And I do get that they are different things, to some degree. The problem in each throughline will have its own illustration, even if it is the same element. And I KIND of get how all of these throughlines can be resolved independently.
I guess I’m just trying to reconcile that idea with the notion that a story is just an analogy to a single human mind trying to resolve an inequity, and that therefore all the different problem elements in the throughlines are just different views of the same inequity.
If that’s true, then the resolution of the problems in the four different throughlines can’t ever be TRULY independent, even if the way those throughlines are illustrated makes them appear entirely unrelated, right? The truth is (I think) that no matter how unrelated these throughlines may APPEAR to be, they are in fact inextricably linked.

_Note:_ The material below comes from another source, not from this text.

DFT-PBE predicts that kappa-Fe3AlC (Pm-3m) has a magnetization M of 0.6 Bohr magnetons per atom. PBE+D3(BJ) gives Sc2Sb2Se3Te3 (Cm) (at 4.5 GPa) a length of lattice vector a of 18.86 Å, a cell length b of 3.939 Å, a cell length c of 6.813 Å, a ρ_calc of 6.300 g/cc, an average nearest-neighbour interatomic distance of 2.731 Å and a ⟨dNN⟩ (Sc site, 6-fold coordination) of 2.807 Å. SCAN gives InGaN2 (P3m1) a computed minimum direct band gap of 0.603 eV. When In0.5Ga0.5N (alloy, wurtzite, P63mc) is measured, the band gap is 1.75 eV (film, 295 K, optical absorption). HSE06@PBE predicts that Ga3AlB2N6 (Cm) has a computed minimum direct band gap of 4.225 eV. MACE-MPA-0 (machine-learned potential) gives Ca2TiSnO6 (Pmm2) a GH of 35.22 GPa, a VRH-averaged elastic modulus E of 94.75 GPa, a Hill-averaged Poisson ratio of 0.345, a vL (polycrystal) of 5.849 km/s, a vt (polycrystal) of 2.845 km/s and a Debye temperature (elastic) of 403.9 K. DFT-PBE gives HfTi2C3 (C2/m) (+1% uniaxial strain along [100]) a volume of 11 Å^3/atom. DFT-PBE gives Hf3ZrO8 (Amm2) (+5.4% shear strain between [010] and [100]) an average nearest-neighbour interatomic distance of 2.072 Å, a shortest O nearest-neighbour distance of 2.069 Å and a d_max from O to its first coordination shell of 2.079 Å. rSCAN gives CsRb3I2Br2 (I4/mmm) a computed minimum direct band gap of 4.320 eV. GW (G0W0 from PBE) gives orthorhombic perovskite KNbO3 a computed minimum direct band gap of 4.492 eV. DFT-r2SCAN gives ordered Sc0.5In0.5N (P3m1) (-2% equibiaxial strain in (0001)) (remark: without LO-TO splitting) a highest Γ-point phonon frequency of 591 cm^-1. vdW-DF-C09 predicts that L11 CoPt (R-3m) has a density of states N(E) averaged over approximately EF ± 0.2 eV of 1.126 states/eV per atom, an average Fermi velocity of 3.712 10⁵ m/s, a spin polarization ratio near the Fermi energy of -66.69 % and a largest single-site spin moment (m_max) of 1.862 μ_B. Measurements on CoPt (CuAuI type, P4/mmm) find an ordered moment of 1.6 μB (for Co, ordered). DFT-PBEsol gives ScHfMn4 (F-43m) a magnetization M of 0.3 Bohr magnetons per atom. rev-vdW-DF2 predicts that SnMoSSe3 (P3m1) (remark: doubtful: it relaxed to a cell whose proportions differ from the given one's by over 8%) has a volume of 23 Å^3/atom. DFT-PBEsol gives PbSnSeTe (R3m) (-1.2% equibiaxial strain in (0001)) an ε⊥ (normal to the (0001) plane) of 1.281 %. PET-MAD-S 1.6 (machine-learned potential) predicts that ScTiN2 (Pmmn) (+2% uniaxial strain along [010]) has a strain energy per atom of 5.337 meV per atom and a uniaxial stress (+ tensile, − compressive) of 8.171 GPa. DFT-PBE predicts that HgMg2SeTe2 (I-4m2) has a volume of 32 Å^3/atom. DFT-PBEsol gives YInGa2O6 (R3) a computed minimum direct band gap of 2.317 eV. LAK predicts that NbTiO4 (Pmn21) (remark: doubtful: it includes the strain energy of another functional's geometry) has a ΔEf of -3.1 eV atom⁻¹. mBJ predicts that rock-salt RbH (Fm-3m) (-3% biaxial strain in the (001) plane) has an orientationally averaged effective hole mass (harmonic average) of 1.422 m_0. DFT-PBEsol gives sinoite (Si2N2O) (-4.5% equibiaxial strain in (001)) a lowest zone-center optical phonon frequency (negative if imaginary) of 203.9 cm^-1, a ⟨ε∞⟩ of 3.523 and an orientationally averaged refractive index in the long-wavelength limit of 1.877. In experiments on unstrained Si2N2O (sinoite, Cmc21), the refractive index is 1.855 (at 589 nm, greatest principal value). DFT-PBE predicts that Pb3S2Se (Cm) has a length of lattice vector a of 6.087 Å, a cell length b of 18.24 Å, a cell length c of 4.299 Å, a ρ_calc of 7.513 g/cc and an average nearest-neighbour interatomic distance of 2.988 Å. r²SCAN+D3(BJ) gives Bi4As (I4/mmm) (remark: doubtful: it includes the strain energy of another functional's geometry) a ΔEf of 0.2 eV atom⁻¹. DFT-PBEsol gives CdMnS2 (P3m1) (constrained to the CdZnS2 lattice) a magnetization M of 1.2 Bohr magnetons per atom. SCAN gives CsCl-type AlRu a volume of 13 Å^3/atom. In the lab, it shows a volume of 13.39 Å³/atom (diffraction).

And it seems to me (now) like the crucial element is the representation of this abstract linked-ness between the OS and other throughlines that transcends the surface level differences in the way they’ve been illustrated by the author.
All of this is to ask: I’ve got a story with a change MC with an outcome of failure and a judgement of good. How best to think about the different problems and solutions of the different throughlines, and how their resolutions fit together?
My storyform identifies actuality/perception as the problem/solution element pair in three out of four of my throughlines. So each of these instances of the pair is different, and should be illustrated differently. Ok, got it.
Where I’m getting a bit tripped up is in considering that the MC possesses the crucial element of Perception. That element is also the solution to her throughline, to the OS throughline, and to the RS throughline. That solution doesn’t get found in the OS throughline, and so the goal ends in failure and the problem of Actuality persists in that throughline. But as to the other two throughlines wherein perception is the solution, I think it gets found in the RS, but not the MC.
My understanding had been that what happened here is that the MC kind of “took” the element of perception, which could have resolved the OS, and instead plugged it into the RS, so that the RS throughline could resolve successfully, the way Jim described in his article. But that this necessarily caused the OS to fail, because that element (which the MC alone possesses in the OS) was no longer available.
I’m just concerned that this understanding I have may be critically flawed/leading me astray.
Sorry for the chunk of text, and thanks, once again, for your patience!